From the first meeting, a small cadre of faculty came as observers. Just a year later, some of those faculty would help revive the urban management education committee of the Network of Schools of Public Policy, Affairs, and Administration (NASPAA). That small group made it one of its goals to create a more formal link between ICMA and NASPAA.

Step 1 was to be part of ABGE’s agenda, and by 2001, a report on NASPAA activities was a formal part of its agenda. Academics from the NASPAA group—renamed the Local Government Management Education Committee in 2007—also were formally incorporated into the subcommittees of the board.

In those first years, primary topics for discussion concerned how the academic community could support two aspects of the ICMA agenda: international initiatives and filling the management pipeline. Although superseded by the broader Next Generation Task Force, a concern was ensuring that a steady flow of students committed to careers in local government management would be available, and this has remained ABGE’s priority.

Conversations on various projects, including what would become ICMA’s Local Government Management Fellows (LGMF) program, were ongoing as early as 2004. In part because this was an advisory board rather than a task-driven committee, ABGE was free to explore topics that were more complex and contentious for both managers and academics. The drift of public administration programs toward a public policy emphasis and the growing frequency of the hiring of those with an MBA degree were discussed.

These are topics that continue to occupy ABGE. In 2009, as part of the on-going work of NASPAA’s Commission on Peer Review and Accreditation, a small task force from both the Local Government Management Education Committee and ABGE was appointed to help define the appropriate competencies for a specialization in local government management within an MPA. Over the ensuing two years, the group worked to identify those competencies and spell out how they would be incorporated into a curriculum.

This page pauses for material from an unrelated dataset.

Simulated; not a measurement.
{"formula": "Cs2LiScCl6", "space_group": "R-3m", "property": "point defect", "of": {"defect": "Cl vacancy", "site": ["Cl", "18h", 0.1588, 0.8412, 0.4583]}, "method": {"name": "r²SCAN+rVV10 supercell at one k-point, searched from several starting structures in PBEsol, corrected for its size, and set against HSE06's band edges", "program": "VASP 6.6.1, with our DFT code for the band edges and the permittivity, and pydefect 0.10.1 for the correction", "known_error": "Seven anion vacancies' levels were 0.6 eV from measured ones on average; formation energies were 0.5 eV off for Schottky and Frenkel pairs, nearly all in halides, and a like calculation of neutral oxygen vacancies was 0.8 eV off."}, "notes": ["Charges from +1 to −1 were calculated, in a supercell of 60 atoms whose images lie 12.5 Å apart. There, at one mean-value k-point, away from Γ, VASP relaxed seven defect structures with PBEsol, and then, with r²SCAN+rVV10, the best at each charge that the defect held. A relaxation stops, often at its first step in the second functional, once it is predicted to gain under 4 meV more in the first or 8 meV in the second, and that gain is counted. One that runs out of steps may have up to 50 meV left. The size correction (after Kumagai and Oba) uses a static permittivity of 7.4 to 8.5 by axis. Of two sites it is on the one that is lowest at a charge of +1, by 0.02 eV in PBEsol. Its other charges were started only there, and on another site its levels may differ.", "The remaining notes are on the crystal's structure and ground state.", "The gap of a halide in r²SCAN+rVV10 is typically 25 to 35% too narrow, by our tests."], "caution": "Some of these results are doubtful; see the notes after them.", "structure": {"cell": {"a": 7.224, "c": 35.647}, "sites": [["Cs", "6c", 0, 0, 0.1261], ["Cs", "6c", 0, 0, 0.2893], ["Li", "6c", 0, 0, 0.4109], ["Sc", "3a", 0, 0, 0], ["Sc", "3b", 0, 0, 0.5], ["Cl", "18h", 0.1588, 0.8412, 0.4583], ["Cl", "18h", 0.1627, 0.8373, 0.0401]], "relaxed_in": "r²SCAN+rVV10", "starting_structure": "a measured one from the Crystallography Open Database"}, "values": {"host_band_gap_eV": 5.41, "stable_charges": [1, 0], "transition_levels": [{"charges": "+1/0", "above_valence_band_eV": 4.58, "below_conduction_band_eV": 0.84}], "formation_energy_with_fermi_level_at_valence_band_top_eV": {"+1": -3.65, "0": 0.93}, "formation_energy_with_fermi_level_in_mid_gap_eV": -0.94, "growth_for_these_energies": {"favours_the_defect": "most", "chemical_potentials_from_elements_at_0_K_eV": {"Cl": -3.69}, "in_equilibrium_with": ["elemental Sc", "solid CsCl from the Materials Project", "solid Cs₃Li₂Cl₅ from the Materials Project"]}, "opposite_growth": {"chemical_potentials_from_elements_at_0_K_eV": {"Cl": -1.2}, "in_equilibrium_with": ["Cl₂ gas at 1000 K and 1 bar"], "adds_to_formation_energy_eV": 2.49}, "unpaired_electrons": {"+1": 0, "0": 1}, "capture_of_a_carrier": {"charge_before": 0, "captures": "hole", "zero_phonon_line_eV": 4.58, "relaxation_energy_eV": 1.02, "mean_phonon_energy_meV": 32, "huang_rhys_factor": 32.0, "classical_barrier_to_nonradiative_capture_eV": 3.11, "emission_peak_if_radiative_eV": 3.56, "emission_width_at_300_K_eV": 0.57}}, "ground_state": {"method": "r²SCAN+rVV10", "program": "our DFT code", "energy_above_hull_meV_per_atom": 0, "magnetic_order": "none"}, "notes_on_the_results": {"notes": ["Aligned by the mean electrostatic potential, HSE06's valence-band top lies 0.57 eV below r²SCAN+rVV10's, and its conduction-band bottom 0.54 eV above r²SCAN+rVV10's, whose gap is 4.31 eV with the supercell's settings. Unless it is said below, a deep level stays put while those edges move, so its depth changes by that edge's shift.", "No negative state was found to be stable in the gap (though the crossing (0/−1) lies only 0.08 eV inside the conduction band).", "At a charge of +1, its nearest Sc (at first 2.48 Å away) moves about 0.25 Å outwards, and its nearest Li (at first 2.61 Å away) moves about 0.25 Å outwards. At a charge of 0, with one unpaired electron and 80% of the atoms' spin on one Sc, its nearest Sc (at first 2.48 Å away) moves by under 0.05 Å on average, and its nearest Li (at first 2.61 Å away) moves about 0.1 Å outwards.", "At a charge of 0 the defect can capture a hole from the valence-band top, which frees 4.58 eV. The atoms then move, by 4.4 amu^½ Å in mass-weighted distance, and give 1.02 eV to phonons, so the emission peaks at 3.56 eV. Of that relaxation, 0.34 eV is the correction for the cell's size, mostly for the ions' polarisation beyond it. The motion and its forces are only those within the cell. By the forces that set off that motion, the phonons' mean energy is 32 meV, and so the Huang–Rhys factor is 32. That makes the band 0.42 eV wide at half its height in the cold, and 0.57 eV at 300 K. The two states' parabolas cross 3.1 eV up, which is the classical barrier to capture without light. Any error in HSE06's gap passes into these energies. Stiff modes rule the phonons' mean energy, so the Huang–Rhys factor is a lower bound. The hole is taken from its band's edge, though by this method it first traps itself in this crystal, by 0.81 eV, which would lower the zero-phonon line by as much. In our tests in GaN, this method's emission peaks were 0.15 to 0.9 eV too low.", "These numbers aren't settled, and are only for information. With the Fermi level at the valence-band top, the formation energy came out at 6.42 eV at a charge of −1.", "Cl₂ is taken as no richer than at 1000 K and 1 bar, and all else is at 0 K. With the Fermi level less than 3.65 eV above the valence-band top its energy is below zero, so it would form until it had pushed the Fermi level back.", "HSE06 often makes so wide a gap too narrow, by a few tenths of an eV or, in the widest, by over 2 eV, so levels may lie further from one edge or both than is given, and one just inside the true gap may be missed. The edges' error also passes into the formation energies of charged states, and of those with a shallow or localised carrier."]}, "run_times": {"this_property": ["Our DFT code, r²SCAN single point, 2 runs (20 atoms): 8 s (25 k-points) and 22 s (108 k-points) on 4 vCPUs (AMD EPYC).", "Our DFT code, r²SCAN single point with band energies (20 atoms, 25 k-points, bands at 26 k-points): 11 s on 16 vCPUs (AMD EPYC).", "Our DFT code, r²SCAN single point with band energies (20 atoms, 25 k-points, bands at 3 k-points): 10 s on 4 vCPUs (AMD EPYC).", "Our DFT code, HSE06 single point (20 atoms, 16 k-points): 31 s on 16 vCPUs (AMD EPYC).", "Our DFT code, r²SCAN single point with band energies (20 atoms, 32 k-points, bands at 4 k-points): 24 s on 4 vCPUs (Intel Xeon).", "Our DFT code, r²SCAN DFPT Γ-point phonons, permittivity and Born charges with their ground state (20 atoms, 25 k-points, further k-points of its own for the field's response): 31 s on 16 vCPUs (AMD EPYC).", "pydefect, finite-size charge corrections, 8 runs: 1 to 3 s each on 4 vCPUs (AMD EPYC), summing to 18 s.", "Its runs, timed or not, include those on the perfect crystal, and any on an element, but not those behind its hull of competing phases."]}}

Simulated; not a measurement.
{"property": "how strain changes a point defect's energies", "host": "wurtzite AlN", "formula": "AlN", "defect": "S on a site of N", "symbol": "S_N", "method": "Plane-wave PAW DFT, in a supercell of 300 sites with one k-point at Γ, Gaussian smearing of 0.01 eV and no symmetry, at 0 K and without vibrations, dispersion or spin–orbit coupling. Each charge starts from its own lowest site, structure and spin, which a search of many sites, rebonded shapes and random moves had found in r²SCAN and HSE06, without strain and with an older build. HSE06 relaxed the atoms to 0.005 eV/Å without strain, and to 0.01 at each strain of the series. DD-r²SCAN and r²SCAN each moved the atoms again, without strain. Each method has its own lattice and elastic constants, and its cutoff's middle is 510 eV in HSE06, 570 eV in DD-r²SCAN and 570 eV in r²SCAN. DD-r²SCAN is a dielectric-dependent global hybrid on r²SCAN, whose 23.6% of exact exchange is the inverse of r²SCAN's optical permittivity. G₀W₀ gives only the slope of the host's gap, on r²SCAN's orbitals and lattice and among 6×6×2 k-points, and warned that its gap or screening isn't converged. Each relaxed cell was searched for lower electronic states, with an open shell's net spin held. A strained one starts from the unstrained structure and magnetic order, so another form may come lower under strain. Dipoles come from the stress less the perfect supercell's, averaged over the defect's own symmetry. Charged formation energies have Kumagai and Oba's correction, with r²SCAN's static permittivity and its slope in the strain. Their dipoles take the band edge's own slope, in place of the program's estimated offset.", "known_error": "Against measurements, and as a share of their mean size, HSE06 missed the volumes of 12 dopants in Si, Ge, GaAs and diamond by 20% on average, the pressure shifts of 16 levels in Si, Ge, GaAs and InP by 19%, and the traceless dipoles of 6 defects in Si and diamond by 26%, with every clear sign right. Most of those levels' shifts are largely the band's own. No other host was checked, and so no oxide or nitride.", "definitions": "Strain and stress are positive in tension. The conventional cell's a lies along x and its b in the plane of x and y, and tensors are listed as xx, yy, zz, yz, xz and xy. The elastic dipole is minus the formation energy's slope in the strain, with the atoms' chemical potentials fixed. The relaxation volume is that energy's slope in the pressure, where 1 Å³ is 6.24 meV/GPa. It's the crystal's change of volume at a fixed number of sites. A charged defect's values depend on where its electrons go, and have the Fermi level tied to the valence band's top unless they name the conduction band. Where a strain splits either edge, dipoles and slopes take its mean, while the series takes the highest valence state and the lowest conduction one. Under biaxial strain the crystal is a film on the named plane with a free face, and under uniaxial stress a bar along the named direction with free sides, both by linear elasticity. Slopes are for the printed orientation under each equivalent plane or direction. The series takes at each sign the one that lowers the energy most, as if the defect could turn. Each charge is oriented and turned by itself, so the difference of two charges' printed slopes needn't be a level's. The values hold only for the printed form and its copies under the host's symmetry. Any form on an unlike site or along an unlike bond (basal instead of along c, or the reverse) wasn't strained, though it can lie close in energy and have slopes of the other sign.", "notes": [], "host_crystal": {"space_group": "P6_3mc", "a_b_c_Å": {"HSE06": [3.105, 3.105, 4.968], "DD-r²SCAN": [3.094, 3.094, 4.951], "r²SCAN": [3.107, 3.107, 4.979]}, "volume_per_atom_Å3": {"HSE06": 10.37, "DD-r²SCAN": 10.26, "r²SCAN": 10.41}, "bulk_modulus_GPa": {"HSE06": 212, "DD-r²SCAN": 220, "r²SCAN": 210}, "elastic_constants_in_HSE06_GPa": {"C11": 406, "C12": 140, "C13": 110, "C33": 381, "C44": 123, "C66": 133}, "band_gap_eV": {"HSE06": 5.62, "DD-r²SCAN": 6.79, "r²SCAN": 4.91}, "gap_under_pressure_meV_per_GPa": {"HSE06": 43.7, "DD-r²SCAN": 43.8, "r²SCAN": 42.1, "G₀W₀": 47.5}, "dipole_to_add_per_unit_charge_for_the_conduction_band_in_HSE06_eV": [12.2, 12.2, 4.4, 0.0, 0.0, 0.0]}, "states": [{"charge": 1, "net_spin_μB": 0, "structure_in_HSE06": {"point_group_within_0.1_Å": "3m", "in_words": "One S has 4 Al at 2.21 to 2.26 Å, and lies on a site of N, which in the perfect crystal has 4 neighbours at a mean 1.89 Å. The host's other largest moves are Al by 0.42 Å, Al by 0.30 Å, Al by 0.30 Å and Al by 0.30 Å.", "nearest_atoms_Å": ["S 0.00 0.00 0.00", "Al 0.00 -2.08 0.75", "Al 1.80 1.04 0.75", "Al -1.80 1.04 0.75", "Al 0.00 0.00 -2.26"]}, "Bader_charges_and_volumes_in_HSE06": "S -1.71 e and 22.8 Å³; the perfect host's Al +2.48 e and 3.7 Å³; the perfect host's N -2.48 e and 17.0 Å³", "elastic_dipole_eV": {"HSE06": [13.1, 13.1, 21.1, 0.0, 0.0, 0.0], "DD-r²SCAN": [13.7, 13.7, 21.7, 0.0, 0.0, 0.0], "r²SCAN": [13.3, 13.3, 21.3, 0.0, 0.0, 0.0]}, "relaxation_volume_Å3": {"HSE06": 12.2, "DD-r²SCAN": 12.1, "r²SCAN": 12.4}, "relaxation_volume_with_the_Fermi_level_at_the_conduction_band_Å3": {"HSE06": 19.2, "DD-r²SCAN": 19.2, "r²SCAN": 19.2}, "slopes_of_the_formation_energy": {"meV_per_%_of_biaxial_strain": {"(0 0 1)": {"HSE06": -140, "DD-r²SCAN": -151, "r²SCAN": -148}}, "meV_per_%_of_strain_under_uniaxial_stress": {"[1 0 0], [1 1 0], [0 1 0]": {"HSE06": -50, "DD-r²SCAN": -54, "r²SCAN": -53}}}}, {"charge": 0, "net_spin_μB": 1, "structure_in_HSE06": {"point_group_within_0.04_Å": "m", "in_words": "One S has 4 Al at 2.21 to 2.31 Å, and lies on a site of N, which in the perfect crystal has 4 neighbours at a mean 1.89 Å. The host's other largest moves are Al by 0.51 Å and Al by 0.36 Å. The largest moments, in μB, are 0.22 on Al.", "nearest_atoms_Å": ["S 0.00 0.00 0.00", "Al -0.08 -2.10 0.69", "Al -1.85 0.98 0.69", "Al -0.07 -0.04 -2.25", "Al 1.89 1.09 0.76"]}, "Bader_charges_and_volumes_in_HSE06": "S -1.71 e and 23.0 Å³", "elastic_dipole_eV": {"HSE06": [18.5, 17.8, 21.0, 0.3, 0.4, 0.6], "DD-r²SCAN": [19.0, 18.2, 21.8, 0.3, 0.5, 0.7], "r²SCAN": [18.5, 17.8, 21.2, 0.3, 0.4, 0.6]}, "relaxation_volume_Å3": {"HSE06": 14.5, "DD-r²SCAN": 14.4, "r²SCAN": 14.7}, "slopes_of_the_formation_energy": {"meV_per_%_of_biaxial_strain": {"(0 0 1)": {"HSE06": -241, "DD-r²SCAN": -249, "r²SCAN": -246}}, "meV_per_%_of_strain_under_uniaxial_stress": {"[1 0 0], [1 1 0]": {"HSE06": -90, "DD-r²SCAN": -94, "r²SCAN": -92}, "[0 1 0]": {"HSE06": -77, "DD-r²SCAN": -79, "r²SCAN": -79}}}}], "levels": [{"transition": "(+1/0)", "above_the_valence_band_eV": {"HSE06": 5.28, "DD-r²SCAN": 5.84, "r²SCAN": 4.63}, "growth_of_its_distance_from_the_valence_band_meV_per_GPa": {"HSE06": 15, "DD-r²SCAN": 14, "r²SCAN": 14}, "growth_of_its_distance_from_the_conduction_band_meV_per_GPa": {"HSE06": 29, "DD-r²SCAN": 30, "r²SCAN": 28}}], "agreement_of_the_methods": "Each of the defect's volumes and slopes has 3 methods. Of the 10 that aren't close to zero, they agree on every sign, and their range is a median 4% of the largest size. They agree on the order of the charges' volumes.", "series_in_HSE06": {"hydrostatic_pressure": {"volume_change_%": [-1.5, 0.0, 1.5], "pressure_GPa": [3.27, 0.0, -3.08], "band_gap_eV": [5.761, 5.623, 5.485], "charge_+1": {"change_in_formation_energy_meV": [244, 0, -238], "the_same_at_the_conduction_band_meV": [383, 0, -376], "mean_distance_from_S_to_its_4_nearest_Al_Å": [2.211, 2.221, 2.231]}, "charge_0": {"change_in_formation_energy_meV": [291, 0, -286], "mean_distance_from_S_to_its_4_nearest_Al_Å": [2.233, 2.243, 2.254]}, "(+1/0)_above_the_valence_band_eV": [5.33, 5.284, 5.236]}, "biaxial_strain_on_(0 0 1)": {"strain_%": [-2.0, -1.0, 0.0, 1.0, 2.0], "stress_GPa": [-10.51, -5.05, 0.0, 4.65, 8.92], "volume_change_per_unit_strain": 1.42, "band_gap_eV": [6.014, 5.84, 5.623, 5.405, 5.189], "rise_of_the_valence_top_beyond_its_mean_slope_meV": [28, -2, 0, -4, -15], "charge_+1": {"change_in_formation_energy_meV": [311, 138, 0, -143, -292], "the_same_at_the_conduction_band_meV": [702, 356, 0, -361, -725], "mean_distance_from_S_to_its_4_nearest_Al_Å": [2.199, 2.21, 2.221, 2.233, 2.246]}, "charge_0": {"change_in_formation_energy_meV": [473, 239, 0, -244, -492], "mean_distance_from_S_to_its_4_nearest_Al_Å": [2.219, 2.231, 2.243, 2.256, 2.27]}, "(+1/0)_above_the_valence_band_eV": [5.445, 5.384, 5.284, 5.183, 5.084]}, "uniaxial_stress_along_[1 0 0]_unless_another_is_named": {"strain_%": [-1.0, 0.0, 1.0], "stress_GPa": [-3.53, 0.0, 3.35], "volume_change_per_unit_strain": 0.51, "band_gap_eV": [5.698, 5.623, 5.544], "charge_+1": {"change_in_formation_energy_meV": [48, 0, -51], "the_same_at_the_conduction_band_meV": [124, 0, -130], "mean_distance_from_S_to_its_4_nearest_Al_Å": [2.217, 2.221, 2.225]}, "charge_0": {"direction": ["[0 1 0]", null, "[1 0 0]"], "change_in_formation_energy_meV": [75, 0, -91], "mean_distance_from_S_to_its_4_nearest_Al_Å": [2.24, 2.243, 2.248]}, "(+1/0)_above_the_valence_band_eV": [5.31, 5.284, 5.244]}}, "run_times": ["HSE06 relaxation and search for lower states of the perfect supercell, in the DFT code (300 atoms): 30 s on one H100.", "HSE06 relaxation and search for lower states, in the DFT code, 2 runs (300 atoms): 26 to 29 s each on one H200.", "HSE06 relaxations and searches for lower states under strain of the perfect supercell, in the DFT code, 4 runs (300 atoms): 50 to 97 s each on one H200.", "HSE06 relaxations and searches for lower states under strain, in the DFT code, 2 runs (300 atoms): 148 to 176 s each on one H200.", "DD-r²SCAN relaxation and search for lower states of the perfect supercell, in the DFT code (300 atoms): 43 s on one H200.", "DD-r²SCAN relaxation and search for lower states, in the DFT code, 2 runs (300 atoms): 41 to 51 s each on one H200.", "r²SCAN relaxation and search for lower states of the perfect supercell, in the DFT code (300 atoms): 66 s on 16 vCPUs (AMD EPYC).", "r²SCAN relaxation and search for lower states, in the DFT code, 2 runs (300 atoms): 76 to 287 s each on 16 vCPUs (AMD EPYC, Intel Xeon)."]}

In addition to contributions to the LGMF program, one of the most successful efforts was the “managers as faculty” initiative. The idea was to help managers who wanted to become part-time faculty and transition to a second career in the academy. In 2003, a panel discussion at the ICMA annual conference was held to examine this topic. In 2005, the panel discussion was revised to be a workshop where managers who wanted to become part-time faculty could learn how to enter the field of teaching from managers who were already teaching and could offer advice.

Now more than a decade later, the annual conference workshop continues, ensconced in a Monday at 4 p.m. time slot. Updating the work completed by Jim Banovetz in 1989, a new edition of the guidebook Managers as Faculty was released in 2007 and updated again in 2015.

Also in 2007, as part of ABGE’s efforts to promote teaching among managers, a series of commentaries on issues related to teaching were produced called “The Adjunct’s Corner.” That compendium was reformatted as an electronic report in 2015, available at icma.org/adjunctscorner. ABGE has discussed relaunching a new iteration of this publication.

In 2012, the academics who had long been active participants in the work of ABGE were recognized when one of them was made vice chair of ABGE. Currently, there are co-vice chairs who head two subcommittees of the board—the Filling the Pipeline and the Academic Connections committees. As the result of long discussions in breakout groups in 2013, efforts were made at the 2015 conference to more fully engage the academic community. In 2016, a series of papers designed to offer an academic perspective on topics of importance to managers was presented. In 2017, ABGE’s meeting will be extended three hours so that the discussion may be a seamless part of the meeting.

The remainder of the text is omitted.